### [Exercise prompt]
According to the text on Samuel Allsopp and India Pale Ale, how much did Allsopp pay for his uncle's share of the brewery business?

### [Document section]
"is this the Indian beer?" - Part One
When Samuel Allsopp sent his first casks of India Pale Ale to Calcutta in 1823 the brewing industry in Burton upon Trent was in a dreadful state. For the half century prior to 1807 the town had thrived by exporting Burton Ale to ports in the Baltic via Hull. As most of the shipping costs were covered by Baltic imports, ale could be transported very cheaply making this a highly profitable affair, even when England declared war on France in 1793, the resulting increased insurance costs still meant there was a lot of money to be made. 1807 however was a pivotal year as Napoleon blockaded all of the Baltic ports, severing the trade routes almost overnight and the lucrative Baltic business ceased abruptly.
At that time Samuel Allsopp was a business partner in a brewery on High Street with his Uncle Benjamin (designated Benjamin Wilson junior to differentiate from his father and founder of the Brewery Benjamin Wilson senior). Wilson junior was the most successful brewer in the town, eclipsing even the efforts of Michael Bass and William Worthington. In 1807 he was 57 years old and had probably been thinking of retiring, the Napoleonic Blockade led him to sell his share of the business to his nephew for £7,000, but he left £4,250 of capital invested for a decent yearly return. The pair then traded as Wilson-Allsopp until Benjamin died five years later.
"In 1808 [Samuel Allsopp] tried his hand at brewing a Pale Ale, thought to be the first such attempt in Burton."
Despite having lost nearly all of his customers the young Allsopp was not a man to give up; he quickly began to develop markets closer to home, something his uncle had never really needed to do. In 1808 he tried his hand at brewing a Pale Ale, thought to be the first such attempt in Burton. He must have been aware of London brewer George Hodgson and the lucrative Indian market but there is nothing to suggest Allsopp’s attempt at Pale Ale was a success, there is no recorded eureka moment where Samuel realised that Burton water was perfectly suited for Pale Ales. This would only become apparent in the 1820’s.
The turning point for Allsopp, and therefore the town as a whole, came in 1822 when he was invited to go to London and dine with a gentleman called Mr. Marjoribanks (pronounced Marchbanks) who represented the powerful East India Company. They had been experiencing trouble with Hodgson, he had been making attempts to set up his own Agency in India to cut out the East India Company. Marjoribanks was looking for another source of India Pale Ale and where better a place to look than Burton upon Trent, the home of both the expertise to produce it and of a number of breweries standing idle.

### [Given data]
According to an ML model of a dielectric-dependent hybrid with spin–orbit coupling, the interface of β-Al0.25In0.25Ga1.5O3 with β-Ga1.25Al0.75O3, (010) orientation, at the in-plane lattice constant of β-In0.25Ga1.75O3 (remark: this method failed a lab check) has a valence-band edge of β-Al0.25In0.25Ga1.5O3 above that of β-Al0.75Ga1.25O3 of -0.03 eV.
According to an ML model of a dielectric-dependent hybrid with spin–orbit coupling, the interface of PbTi0.75Hf0.25O3 with YScO3, (001) orientation, at the in-plane lattice constant of CaSnO3 (remark: this method failed a lab check) has a valence-band edge of PbHf0.25Ti0.75O3 above that of YScO3 of 1.05 eV.
At the ML model of a dielectric-dependent hybrid with spin–orbit coupling level, the interface of KNbO3 with PbSnO3, (001) orientation, at the in-plane lattice constant of SrHf0.75Ti0.25O3 (remark: this method failed a lab check) shows a valence-band edge of KNbO3 above that of PbSnO3 of -0.32 eV.
According to an ML model of a dielectric-dependent hybrid with spin–orbit coupling, the interface of CaHfO3 with Pb0.5Ca0.5ZrO3, (001) orientation, at the in-plane lattice constant of LaGaO3 (remark: this method failed a lab check) has a valence-band edge of CaHfO3 above that of Ca0.5Pb0.5ZrO3 of -1.54 eV.
According to an ML model of a dielectric-dependent hybrid with spin–orbit coupling, the interface of LaGaO3 with PbTiO3, (001) orientation, at the in-plane lattice constant of PrScO3 (remark: this method failed a lab check) has a valence-band edge of LaGaO3 above that of PbTiO3 of -1.11 eV.
At the ML model of a dielectric-dependent hybrid with spin–orbit coupling level, SrZr0.75Sn0.25O3/BaZrO3 on BaSnO3(001) (remark: this method failed a lab check) shows a valence-band edge of SrZr0.75Sn0.25O3 above that of BaZrO3 of -0.15 eV.
According to an ML model of a dielectric-dependent hybrid with spin–orbit coupling, the interface of Ca0.5Ba0.5HfO3 with Ba0.5Ca0.5Sn0.75Ti0.25O3, (001) orientation, at the in-plane lattice constant of SrTiO3 (remark: this method failed a lab check) has a valence-band edge of Ba0.5Ca0.5HfO3 above that of Ba0.5Ca0.5Sn0.75Ti0.25O3 of 0.17 eV.
According to an ML model of a dielectric-dependent hybrid with spin–orbit coupling, LaSc0.25In0.75O3/SrTiO3 on NaSbO3(001) (remark: this method failed a lab check) has a valence-band edge of LaSc0.25In0.75O3 above that of SrTiO3 of 0.11 eV.
At the ML model of a dielectric-dependent hybrid with spin–orbit coupling level, the interface of β-Ga1.75Al0.25O3 with β-Al0.25In0.5Ga1.25O3, (010) orientation, at the in-plane lattice constant of β-Al1.5Ga0.5O3 (remark: this method failed a lab check) shows a valence-band edge of β-Al0.25Ga1.75O3 above that of β-Al0.25In0.5Ga1.25O3 of -0.19 eV.
According to an ML model of a dielectric-dependent hybrid with spin–orbit coupling, Y0.5Bi0.5Sc0.5In0.5O3/AgTaO3 on YGaO3(001) (remark: this method failed a lab check) has a valence-band edge of Y0.5Bi0.5Sc0.5In0.5O3 above that of AgTaO3 of 0.35 eV.
According to an ML model of a dielectric-dependent hybrid with spin–orbit coupling, the interface of KTaO3 with LaScO3, (001) orientation, at the in-plane lattice constant of LaInO3 (remark: this method failed a lab check) has a valence-band edge of KTaO3 above that of LaScO3 of 0.12 eV.
According to an ML model of a dielectric-dependent hybrid with spin–orbit coupling, the interface of KNb0.5Ta0.5O3 with AgNbO3, (001) orientation, at the in-plane lattice constant of KNbO3 (remark: this method failed a lab check) has a valence-band edge of KTa0.5Nb0.5O3 above that of AgNbO3 of -0.77 eV.
At the ML model of a dielectric-dependent hybrid with spin–orbit coupling level, KNbO3/Sr0.5Pb0.5Hf0.75Ti0.25O3 on SrHfO3(001) (remark: this method failed a lab check) shows a valence-band edge of KNbO3 above that of Sr0.5Pb0.5Hf0.75Ti0.25O3 of -0.51 eV.
At the ML model of a dielectric-dependent hybrid with spin–orbit coupling level, the interface of β-Al0.75In0.5Ga0.75O3 with β-Ga1.5In0.5O3, (001) orientation, at the in-plane lattice constant of β-Al0.75Ga1.25O3 (remark: this method failed a lab check) shows a valence-band edge of β-Al0.75In0.5Ga0.75O3 above that of β-In0.5Ga1.5O3 of -0.03 eV.
At the ML model of a dielectric-dependent hybrid with spin–orbit coupling level, the interface of BiLuO3 with KNbO3, (001) orientation, at the in-plane lattice constant of KTaO3 (remark: this method failed a lab check) shows a valence-band edge of BiLuO3 above that of KNbO3 of 0.94 eV.
At the ML model of a dielectric-dependent hybrid with spin–orbit coupling level, the interface of KSb0.25Nb0.75O3 with SrTiO3, (001) orientation, at the in-plane lattice constant of K0.5Ag0.5NbO3 (remark: this method failed a lab check) shows a valence-band edge of KNb0.75Sb0.25O3 above that of SrTiO3 of -0.49 eV.
At the ML model of a dielectric-dependent hybrid with spin–orbit coupling level, the interface of LaAlO3 with NaSbO3, (001) orientation, at the in-plane lattice constant of YInO3 (remark: this method failed a lab check) shows a valence-band edge of LaAlO3 above that of NaSbO3 of 0.63 eV.
According to an ML model of a dielectric-dependent hybrid with spin–orbit coupling, NaSbO3/Sr0.5Ca0.5SnO3 on LaAl0.75Lu0.25O3(001) (remark: this method failed a lab check) has a valence-band edge of NaSbO3 above that of Sr0.5Ca0.5SnO3 of -0.17 eV.
At the ML model of a dielectric-dependent hybrid with spin–orbit coupling level, the interface of BiInO3 with YScO3, (001) orientation, at the in-plane lattice constant of Sr0.5Ca0.5SnO3 (remark: this method failed a lab check) shows a valence-band edge of BiInO3 above that of YScO3 of 0.79 eV.
According to an ML model of a dielectric-dependent hybrid with spin–orbit coupling, the interface of BaTi0.75Hf0.25O3 with Pb0.5Sr0.5SnO3, (001) orientation, at the in-plane lattice constant of SrSnO3 (remark: this method failed a lab check) has a valence-band edge of BaHf0.25Ti0.75O3 above that of Sr0.5Pb0.5SnO3 of -0.42 eV.
At the ML model of a dielectric-dependent hybrid with spin–orbit coupling level, the interface of AgNbO3 with PbTi0.5Sn0.5O3, (001) orientation, at the in-plane lattice constant of SrTiO3 (remark: this method failed a lab check) shows a valence-band edge of AgNbO3 above that of PbSn0.5Ti0.5O3 of 0.02 eV.
At the ML model of a dielectric-dependent hybrid with spin–orbit coupling level, the interface of β-Al0.5In0.25Ga1.25O3 with β-Al1.25In0.5Ga0.25O3, (001) orientation, at the in-plane lattice constant of β-AlGaO3 (remark: this method failed a lab check) shows a valence-band edge of β-Al0.5In0.25Ga1.25O3 above that of β-Al1.25In0.5Ga0.25O3 of 0.13 eV.
At the ML model of a dielectric-dependent hybrid with spin–orbit coupling level, the interface of β-Ga1.5Al0.5O3 with β-AlGa0.5In0.5O3, (−201) orientation, at the in-plane lattice constant of β-AlIn0.25Ga0.75O3 (remark: this method failed a lab check) shows a valence-band edge of β-Al0.5Ga1.5O3 above that of β-AlIn0.5Ga0.5O3 of -0.28 eV.
According to an ML model of a dielectric-dependent hybrid with spin–orbit coupling, the interface of Pb0.5Sr0.5SnO3 with LaLuO3, (001) orientation, at the in-plane lattice constant of LaYO3 (remark: this method failed a lab check) has a valence-band edge of Sr0.5Pb0.5SnO3 above that of LaLuO3 of 0.06 eV.
At the ML model of a dielectric-dependent hybrid with spin–orbit coupling level, the interface of NaSb0.75Ta0.25O3 with SrTiO3, (001) orientation, at the in-plane lattice constant of SrSn0.5Ti0.5O3 (remark: this method failed a lab check) shows a valence-band edge of NaTa0.25Sb0.75O3 above that of SrTiO3 of -0.88 eV.
According to an ML model of a dielectric-dependent hybrid with spin–orbit coupling, the interface of Ca0.5Pb0.5Zr0.5Sn0.5O3 with Ca0.5Ba0.5TiO3, (001) orientation, at the in-plane lattice constant of Ba0.5Sr0.5Hf0.25Sn0.75O3 (remark: this method failed a lab check) has a valence-band edge of Ca0.5Pb0.5Zr0.5Sn0.5O3 above that of Ba0.5Ca0.5TiO3 of 0.49 eV.
According to an ML model of a dielectric-dependent hybrid with spin–orbit coupling, the interface of BiIn0.5Sc0.5O3 with LaScO3, (001) orientation, at the in-plane lattice constant of PbSnO3 (remark: this method failed a lab check) has a valence-band edge of BiSc0.5In0.5O3 above that of LaScO3 of 0.83 eV.
At the ML model of a dielectric-dependent hybrid with spin–orbit coupling level, the interface of Pb0.5Ba0.5TiO3 with NaNbO3, (001) orientation, at the in-plane lattice constant of NaNbO3 (remark: this method failed a lab check) shows a valence-band edge of Ba0.5Pb0.5TiO3 above that of NaNbO3 of 1.26 eV.
According to an ML model of a dielectric-dependent hybrid with spin–orbit coupling, SrZr0.25Hf0.75O3/BaSnO3 on KNbO3(001) (remark: this method failed a lab check) has a valence-band edge of SrZr0.25Hf0.75O3 above that of BaSnO3 of 0.15 eV.
According to an ML model of a dielectric-dependent hybrid with spin–orbit coupling, Sr0.5Ca0.5HfO3/AgNbO3 on KNbO3(001) (remark: this method failed a lab check) has a valence-band edge of Sr0.5Ca0.5HfO3 above that of AgNbO3 of -1.24 eV.
At the ML model of a dielectric-dependent hybrid with spin–orbit coupling level, the interface of SrSn0.75Zr0.25O3 with SrZrO3, (001) orientation, at the in-plane lattice constant of KTa0.5Nb0.5O3 (remark: this method failed a lab check) shows a valence-band edge of SrZr0.25Sn0.75O3 above that of SrZrO3 of -0.18 eV.
At the ML model of a dielectric-dependent hybrid with spin–orbit coupling level, β-Al0.25In0.25Ga1.5O3/β-Al0.5Ga1.5O3 on β-Al0.25In0.25Ga1.5O3(−201) (remark: this method failed a lab check) shows a valence-band edge of β-Al0.25In0.25Ga1.5O3 above that of β-Al0.5Ga1.5O3 of 0.08 eV.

### [Exercise response]
£7,000